This week in DS106, we are required to analyse a few of the photos we have for certain aspects of photography that impact what the image communicates.
The first photo I would like to analyse is one that I took at my high school’s library. Though this is not one of my favorite photos that I have, I do think that it is important because of its use of selection, perspective, and balance. I was very particular when getting this photo. To make the photo as effective as possible, I got down on the shelf’s level and aligned the image so the standee and the book were both in the middle of the frame. Their position on either side places the focus directly on them and having the standee slightly closer guides the viewer to read that first before moving on to the book.
The next photo I wanted to share was one I took while at a Walmart in San Antonio, Texas. By photographing this at the end of a very long, open aisle, I was able to create a sense of great depth as the viewer’s eye follows the displays on the side all the way to the end. Also, by pure accident, I was able to create a framed foreground with the endcap of sunglasses on the right and the woman in dark clothing on the left. Both subjects create a dark border on either side of the bottom of the photograph, focusing the viewer’s attention on the long, flat aisle between them.

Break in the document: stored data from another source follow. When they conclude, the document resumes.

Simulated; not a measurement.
{"formula": "TaMo2B2", "space_group": "P4/mbm", "property": "plasma frequency and Fermi velocity", "method": {"name": "r²SCAN", "program": "The DFT code and BoltzTraP2 26.3.1", "known_error": "In our tests on 28 metals, its plasma frequencies missed the measured ones by 13% in the median and were mostly too high, most of all in the magnets Fe and FeSn, at 1.7 and 2.6 times the measured."}, "notes": ["BoltzTraP2 interpolated the bands from 420 irreducible k-points. The sums over the Fermi surface are at 300 K, without spin–orbit coupling. The plasma frequency is Drude's, unscreened. All electrons are taken to have one mean free path λ, which isn't calculated. Correlations that make electrons heavier are left out."], "values": {"plasma_frequency_eV": 5.04, "rms_fermi_velocity_1e5_m_per_s": 4.83, "resistivity_times_mean_free_path_1e-16_ohm_m2": 10.4, "lowest_plasma_frequency_eV": 4.55, "highest_plasma_frequency_eV": 5.27, "resistivity_times_mean_free_path_along_best_axis_1e-16_ohm_m2": 10.3, "resistivity_times_mean_free_path_along_worst_axis_1e-16_ohm_m2": 10.7}, "structure": {"cell": {"a": 6.093, "c": 3.172}, "sites": [["Ta", "2a", 0, 0, 0], ["Mo", "4h", 0.1741, 0.6741, 0.5], ["B", "4g", 0.3894, 0.8894, 0]], "relaxed_in": "r²SCAN", "starting_structure": "a calculated one from the Materials Project"}, "ground_state": {"method": "r²SCAN", "program": "dft", "energy_above_hull_meV_per_atom": 97, "magnetic_order": "none"}, "notes_on_the_results": {"notes": ["The plasma frequency is 5.27 eV in the ab plane and 4.55 along c, with a root mean square of 5.04.", "The resistivity times λ is 10.3 × 10⁻¹⁶ Ω m² in the ab plane and 10.7 along c, with a harmonic mean of 10.4."]}, "run_times": {"this_property": ["r²SCAN single point with band energies (10 atoms, 384 k-points, bands at 80 k-points): 20 s on 4 vCPUs (AMD EPYC).", "r²SCAN single point with band energies, 4 runs (10 atoms, 384 k-points): from 6 s (bands at 320 k-points) to 8 s (bands at 420 k-points) on 16 vCPUs (AMD EPYC), summing to 29 s.", "BoltzTraP2, band interpolation and Boltzmann transport, 3 runs (10 atoms): from 6 s (7 bands, 180 irreducible k-points) to 10 s (7 bands, 420 irreducible k-points) on 4 vCPUs (AMD EPYC), summing to 23 s.", "Together these used 11 vCPU-minutes."]}}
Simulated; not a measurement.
{"formula": "MnCuAs", "space_group": "P4/nmm", "property": "plasma frequency and Fermi velocity", "method": {"name": "r²SCAN", "program": "The DFT code and BoltzTraP2 26.3.1", "known_error": "In our tests on 28 metals, its plasma frequencies missed the measured ones by 13% in the median and were mostly too high, most of all in the magnets Fe and FeSn, at 1.7 and 2.6 times the measured."}, "notes": ["BoltzTraP2 interpolated the bands from 495 irreducible k-points. The sums over the Fermi surface are at 300 K, without spin–orbit coupling. The plasma frequency is Drude's, unscreened. All electrons are taken to have one mean free path λ, which isn't calculated. Correlations that make electrons heavier are left out.", "These are the figures of the magnetic order that is given, and can change much with that order.", "The remaining notes are on the crystal's structure and ground state.", "r²SCAN can give a metal moments that are too large, or that the real one lacks, and can choose the wrong order.", "r²SCAN's large moments on Mn made several metals' volumes over 5% too large in our tests."], "values": {"plasma_frequency_eV": 2.13, "rms_fermi_velocity_1e5_m_per_s": 4.58, "resistivity_times_mean_free_path_1e-16_ohm_m2": 51.4, "lowest_plasma_frequency_eV": 0.89, "highest_plasma_frequency_eV": 2.54, "resistivity_times_mean_free_path_along_best_axis_1e-16_ohm_m2": 36.7, "resistivity_times_mean_free_path_along_worst_axis_1e-16_ohm_m2": 253}, "structure": {"origin_choice": 2, "cell": {"a": 3.804, "c": 6.266}, "sites": [["Mn", "2c", 0.25, 0.25, 0.3395], ["Cu", "2a", 0.75, 0.25, 0], ["As", "2c", 0.25, 0.25, 0.7376]], "relaxed_in": "r²SCAN", "starting_structure": "a calculated one from the Materials Project"}, "ground_state": {"method": "r²SCAN", "program": "dft", "energy_above_hull_meV_per_atom": 54, "magnetic_order": "antiferromagnetic"}, "notes_on_the_results": {"notes": ["The plasma frequency is 2.54 eV in the ab plane and 0.89 along c, with a root mean square of 2.13. On their own k-mesh, these sums have 0.13 states per eV and atom at the Fermi level.", "The resistivity times λ is 36.7 × 10⁻¹⁶ Ω m² in the ab plane and 253 along c, with a harmonic mean of 51.4."]}, "run_times": {"this_property": ["r²SCAN single point with band energies (6 atoms, 968 k-points, bands at 90 k-points, spin-polarised): 35 s on 4 vCPUs (AMD EPYC).", "r²SCAN single point with band energies, 4 runs (6 atoms, 968 k-points, spin-polarised): from 18 s (bands at 220 k-points) to 25 s (bands at 320 k-points) on 16 vCPUs (AMD EPYC), summing to 84 s.", "BoltzTraP2, band interpolation and Boltzmann transport, 3 runs (6 atoms, 10 bands): from 6 s (90 irreducible k-points) to 8 s (495 irreducible k-points) on 4 vCPUs (AMD EPYC), summing to 20 s.", "Together these used 26 vCPU-minutes."]}}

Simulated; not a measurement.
{"formula": "KAc(NH2)4", "space_group": "C2/c", "property": "Bader charges", "method": {"name": "r²SCAN, with Bader's analysis of the density", "program": "our DFT code", "known_error": "In our tests on over 100 crystals, our DFT code's and VASP's mean charges of an element differed by 0.01 e in the median, and by about 0.3 e at most, in perchlorates, where our DFT code's match a calculation with all the electrons."}, "notes": ["A Bader charge is not an oxidation state: in a salt it's usually smaller, and in an alloy it also counts how the atoms share the space.", "Our own script averages the atoms' charges, and gives any maximum of the density on a bond between two like atoms of a non-metal or metalloid to those atoms.", "The values leave out spin–orbit coupling.", "The remaining notes are on the crystal's structure and ground state.", "The gap in r²SCAN is typically 20 to 30% too narrow, by our tests."], "values": {"mean_charges_e": {"K": 0.84, "Ac": 2.27, "N": -1.4, "H": 0.31}, "mean_basin_volumes_Å3": {"K": 21.5, "Ac": 24.4, "N": 21.5, "H": 5.7}}, "structure": {"cell": {"a": 7.516, "b": 17.43, "c": 6.501, "beta": 122.41}, "sites": [["K", "4e", 0, 0.1943, 0.25], ["Ac", "4e", 0, 0.4283, 0.25], ["N", "8f", 0.2343, 0.3244, 0.2289], ["N", "8f", 0.2264, 0.4491, 0.7259], ["H", "8f", 0.1125, 0.1691, 0.7201], ["H", "8f", 0.1259, 0.0279, 0.1894], ["H", "8f", 0.1677, 0.2999, 0.0602], ["H", "8f", 0.2298, 0.4144, 0.8549]], "relaxed_in": "r²SCAN", "starting_structure": "a guess, made by putting other elements into another crystal's structure, and relaxing or resizing it with learned potentials"}, "ground_state": {"method": "r²SCAN", "program": "our DFT code", "energy_above_hull_meV_per_atom": 0, "magnetic_order": "none"}, "run_times": {"this_property": ["Our DFT code, r²SCAN single point with Bader charges (28 atoms, 120 k-points): 16 s on 16 vCPUs (Intel Xeon)."]}}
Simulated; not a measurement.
{"formula": "Sr6AsN2I3", "space_group": "C2/m", "property": "band gap", "method": {"name": "HSE06, without phonons or spin–orbit coupling, but for the values that name the coupling", "program": "dft", "known_error": "In our tests on 150 semiconductors to which it gave 1 to 4 eV, HSE06 missed the measured gap by 0.3 eV on average, and was up to about 1 eV too narrow in ionic ones."}, "notes": ["The change that spin–orbit coupling makes to the gap is from HSE06 made self-consistent with it.", "Coordinates of k are in the reciprocal axes of the conventional cell."], "values": {"band_gap_eV": 2.56, "gap_type": "direct", "valence_top_at": "zone-boundary point k = (0, 1, 0)", "conduction_bottom_at": "zone-boundary point k = (0, 1, 0)", "least_direct_gap_eV": 2.56, "band_gap_with_spin_orbit_eV": 2.53, "least_direct_gap_with_spin_orbit_eV": 2.53}, "structure": {"cell": {"a": 7.232, "b": 12.523, "c": 8.145, "beta": 107.28}, "sites": [["Sr", "4i", 0.3093, 0, 0.823], ["Sr", "8j", 0.244, 0.1845, 0.179], ["As", "2a", 0, 0, 0], ["N", "4g", 0, 0.3331, 0], ["I", "2d", 0, 0.5, 0.5], ["I", "4h", 0, 0.1604, 0.5]], "relaxed_in": "r²SCAN+rVV10", "starting_structure": "a calculated one from the Alexandria database"}, "ground_state": {"method": "r²SCAN+rVV10", "program": "dft", "energy_above_hull_meV_per_atom": 29, "band_gap_eV": 2.03, "band_gap_with_spin_orbit_eV": 2.02, "magnetic_order": "none"}, "notes_on_the_results": {"notes": ["The conduction bands are as low at the zone-boundary point k = (0.5, 0.5, −0.5), to within 0.01 eV."]}, "run_times": {"this_property": ["HSE06 single point with band energies, 2 runs (12 atoms): 18 s (18 k-points, bands at 2 k-points) and 26 s (30 k-points, bands at 4 k-points) on 16 vCPUs (Intel Xeon).", "HSE06+SOC single point with band energies (12 atoms, 18 k-points, bands at 2 k-points): 89 s on 32 vCPUs (Intel Xeon).", "Together these used 59 vCPU-minutes."]}}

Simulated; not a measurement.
{"formula": "Ca3Pd9B2Bi", "space_group": "P-3m1", "property": "Bader charges", "method": {"name": "r²SCAN, with Bader's analysis of the density", "program": "our DFT code", "known_error": "In our tests on over 100 crystals, our DFT code's and VASP's mean charges of an element differed by 0.01 e in the median, and by about 0.3 e at most, in perchlorates, where our DFT code's match a calculation with all the electrons."}, "notes": ["Sites are numbered by element in the order of the structure's list, and are given only where an element's atoms differ by 0.05 e or more.", "A Bader charge is not an oxidation state: in a salt it's usually smaller, and in an alloy it also counts how the atoms share the space.", "Our own script averages the atoms' charges, and gives any maximum of the density on a bond between two like atoms of a non-metal or metalloid to those atoms.", "Electrons between the atoms, as in an electride, count as an atom's unless the density has a maximum there.", "The values leave out spin–orbit coupling."], "values": {"mean_charges_e": {"Ca": 1.42, "Pd": -0.48, "B": 0.17, "Bi": -0.28}, "charges_of_unlike_sites_e": {"Ca1": 1.36, "Ca2": 1.46, "Pd1": -0.34, "Pd2": -0.55}, "mean_basin_volumes_Å3": {"Ca": 13.8, "Pd": 21.0, "B": 6.3, "Bi": 30.3}}, "structure": {"cell": {"a": 5.854, "c": 9.217}, "sites": [["Ca", "1a", 0, 0, 0], ["Ca", "2d", "1/3", "2/3", 0.3485], ["Pd", "3e", 0.5, 0, 0], ["Pd", "6i", 0.1658, 0.8342, 0.7365], ["B", "2d", "1/3", "2/3", 0.8604], ["Bi", "1b", 0, 0, 0.5]], "relaxed_in": "r²SCAN", "starting_structure": "a calculated one from the Alexandria database"}, "ground_state": {"method": "r²SCAN", "program": "our DFT code", "energy_above_hull_meV_per_atom": 78, "magnetic_order": "none"}, "run_times": {"this_property": ["Our DFT code, r²SCAN single point with Bader charges (15 atoms, 450 k-points): 20 s on 16 vCPUs (Intel Xeon)."]}}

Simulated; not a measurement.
{"formula": "Rh4PdPt8", "space_group": "C2/m", "property": "plasma frequency and Fermi velocity", "method": {"name": "r²SCAN", "program": "The DFT code and BoltzTraP2 26.3.1", "known_error": "In our tests on 28 metals, its plasma frequencies missed the measured ones by 13% in the median and were mostly too high, most of all in the magnets Fe and FeSn, at 1.7 and 2.6 times the measured."}, "notes": ["The sums over the Fermi surface are at 300 K, without spin–orbit coupling. The plasma frequency is Drude's, unscreened. All electrons are taken to have one mean free path λ, which isn't calculated. Correlations that make electrons heavier are left out.", "These are the figures of the magnetic order that is given, and can change much with that order.", "The remaining notes are on the crystal's structure and ground state.", "The magnetic orders were compared without spin–orbit coupling, which is strong on Rh, and can change which is lowest.", "r²SCAN can give a metal moments that are too large, or that the real one lacks, and can choose the wrong order."], "caution": "Some of these results are doubtful; see the notes after them.", "values": {"plasma_frequency_eV": 5.51, "rms_fermi_velocity_1e5_m_per_s": 3.67, "resistivity_times_mean_free_path_1e-16_ohm_m2": 7.0, "lowest_plasma_frequency_eV": 5.03, "highest_plasma_frequency_eV": 5.78, "resistivity_times_mean_free_path_along_best_axis_1e-16_ohm_m2": 6.38, "resistivity_times_mean_free_path_along_worst_axis_1e-16_ohm_m2": 7.98, "spin_polarisation_of_current_percent": 0}, "structure": {"cell": {"a": 8.751, "b": 3.893, "c": 11.383, "beta": 94.56}, "sites": [["Rh", "4i", 0.1537, 0, 0.5371], ["Rh", "4i", 0.3847, 0, 0.8454], ["Pd", "2a", 0, 0, 0], ["Pt", "4i", 0.0779, 0, 0.7692], ["Pt", "4i", 0.2305, 0, 0.3098], ["Pt", "4i", 0.3072, 0, 0.0765], ["Pt", "4i", 0.4602, 0, 0.6144]], "relaxed_in": "r²SCAN", "starting_structure": "a calculated one from the Alexandria database"}, "ground_state": {"method": "r²SCAN", "program": "dft", "energy_above_hull_meV_per_atom": 7, "magnetic_order": "ferromagnetic"}, "notes_on_the_results": {"notes": ["The plasma frequency is 5.78 eV along b, 5.71 at 6° from [101] and 5.03 at 21° from [10−1], with a root mean square of 5.51.", "The resistivity times λ is 6.38 × 10⁻¹⁶ Ω m² along b, 6.82 along [101] and 7.98 at 15° from [10−1], with a harmonic mean of 7.00.", "The mean plasma frequency is 3.89 eV for the majority spin and 3.91 eV for the minority spin, which add in squares. In these sums the two spins have 0.73 and 0.56 states per eV and atom, with root-mean-square velocities of 3.45 and 3.94 × 10⁵ m/s. With one relaxation time, the current's spin polarisation is 0%.", "These figures aren't quite converged: between the two densest k-meshes that were used, the lowest, the middle and the highest plasma frequency differ by 0.14, 0.20 and 0.20 eV, and their root mean square by 3%.", "A check of the slopes at some points suggests that the interpolation makes the plasma frequency about 6% too low."]}, "run_times": {"this_property": ["r²SCAN single point with band energies, 77 runs (13 atoms, 640 k-points, spin-polarised): from 37 s (bands at 111 k-points) to 3.3 min (bands at 321 k-points) on 16 vCPUs, summing to 1.7 h.", "BoltzTraP2, band interpolation and Boltzmann transport, 4 runs (13 atoms, 31 bands): from 16 s (111 irreducible k-points) to 48 s (2,225 irreducible k-points) on 4 vCPUs (AMD EPYC), summing to 1.7 min.", "BoltzTraP2, band interpolation and Boltzmann transport, 2 runs (13 atoms, 32 bands): 2.1 min (6,298 irreducible k-points) and 8.8 min (12,842 irreducible k-points) on 32 vCPUs (Intel Xeon).", "Together these used 33 vCPU-hours."]}}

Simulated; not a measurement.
{"formula": "Ca2Ni2RhGe2", "space_group": "Pmma", "property": "plasma frequency and Fermi velocity", "method": {"name": "r²SCAN", "program": "The DFT code and BoltzTraP2 26.3.1", "known_error": "In our tests on 28 metals, its plasma frequencies missed the measured ones by 13% in the median and were mostly too high, most of all in the magnets Fe and FeSn, at 1.7 and 2.6 times the measured."}, "notes": ["BoltzTraP2 interpolated the bands from 924 irreducible k-points. The sums over the Fermi surface are at 300 K, without spin–orbit coupling. The plasma frequency is Drude's, unscreened. All electrons are taken to have one mean free path λ, which isn't calculated. Correlations that make electrons heavier are left out."], "structure": {"cell": {"a": 9.136, "b": 4.056, "c": 6.954}, "sites": [["Ca", "2a", 0, 0, 0], ["Ca", "2f", 0.25, 0.5, 0.3374], ["Ni", "4j", 0.0676, 0.5, 0.6562], ["Rh", "2e", 0.25, 0, 0.6855], ["Ge", "2c", 0, 0, 0.5], ["Ge", "2f", 0.25, 0.5, 0.899]], "relaxed_in": "r²SCAN", "starting_structure": "a calculated one, made by putting other elements into a structure from the Materials Project or the Crystallography Open Database and relaxing it with the learned potential PET-OMat"}, "values": {"plasma_frequency_eV": 2.39, "rms_fermi_velocity_1e5_m_per_s": 2.89, "resistivity_times_mean_free_path_1e-16_ohm_m2": 26.1, "lowest_plasma_frequency_eV": 1.32, "highest_plasma_frequency_eV": 3.27, "resistivity_times_mean_free_path_along_best_axis_1e-16_ohm_m2": 14.9, "resistivity_times_mean_free_path_along_worst_axis_1e-16_ohm_m2": 70.0}, "ground_state": {"method": "r²SCAN", "program": "dft", "energy_above_hull_meV_per_atom": 39, "magnetic_order": "none"}, "notes_on_the_results": {"notes": ["The plasma frequency is 3.27 eV along b, 2.17 along a and 1.32 along c, with a root mean square of 2.39. On their own k-mesh, these sums have 0.48 states per eV and atom at the Fermi level.", "The resistivity times λ is 14.9 × 10⁻¹⁶ Ω m² along b, 30.0 along a and 70.0 along c, with a harmonic mean of 26.1."]}, "run_times": {"this_property": ["r²SCAN single point with band energies, 7 runs (14 atoms, 168 k-points): from 14 s (bands at 376 k-points) to 50 s (bands at 924 k-points) on 16 vCPUs (AMD EPYC), summing to 2.8 min.", "BoltzTraP2, band interpolation and Boltzmann transport, 4 runs (14 atoms): from 4 s (8 bands, 65 irreducible k-points) to 8 s (9 bands, 924 irreducible k-points) on 4 vCPUs (AMD EPYC), summing to 20 s.", "Together these used 47 vCPU-minutes."]}}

The final image I wanted to share was from the same costume party I had mentioned in yesterday’s post. Unfortunately, I can not take credit for this photograph, as it was one of my friends who took it. However, I do think it serves as a great example of contrast, lighting, and moment. Firstly, there is a very obvious contrast between me (in the horse mask) and the man in the background. He is wearing a very bright yellow shirt, while I am wearing a dark grey suit jacket and a blue sweater. In addition, he is positioned in a way that allows the light to fully illuminate him, while I am standing so that I am backlit, increasing the contrast between his brightness and my darkness. Finally, I’d like to draw attention to the man’s expression as he looks at me. It’s a perfect mix of emotion that can’t quite be described and could have only been caught in that moment.